You can create a character set, pattern set, token set, regular expression, probabilistic model, and classifier model in a content set.

1. Open a content set in the editor and select the Content view.

2. Select a reference data object type.

3. Click Add.

4. Enter a name for the reference data object.

Optionally, enter a description of the object.

5. Configure the reference data object properties.

6. Click Finish.

Generating Reference Data from a Midstream Profile

A midstream profile is a profile that you run on a transformation in a mapping. You can run a midstream profile to generate data for a reference data object.

For example, run a profile on a transformation that you connect to the input ports on a Labeler transformation or Parser transformation. Add the profile data to a probabilistic model, and apply the probabilistic model to the Labeler transformation or Parser transformation.

1. Open the mapping that contains the transformation to profile.

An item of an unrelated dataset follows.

Calculated properties

formula & system & functional & remark & mass-weighted lattice relaxation ΔQ between the +3 and +2 charge states [amu^½ Å] & largest shift in atomic position between the relaxed +3 and +2 charge states [Å] \\
\hline
baddeleyite-type HfO₂ & Irᵢ, net magnetization 0 μB (q = +3), 1 μB (q = +2) & HISS & an unsure charge correction & 4.45 & 0.53 \\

2. Select the transformation.

For example, select a transformation that you connect to the input ports of a Labeler transformation or Parser transformation.

3. Click Profile Now

4. Select the Results tab in the profile, and review the profile results.

5. Under Column Profiling, select a column.

6. Under Details, select the option to show the profile values.

The editor displays the data values in the column that you selected. You can select all the values in the column or a subset of the values.

7. Export the column data to a file.

- To export all column values, click the option to Export Value Frequencies to File.
- To export a subset of column values, right-click the values and select Send to > Export Results to File.

8. Save the file that contains the column data. You can save the file on an Informatica services machine or on the Developer tool machine.

You can use the file as a data source for a reference data object. For example, create a probabilistic model from the file.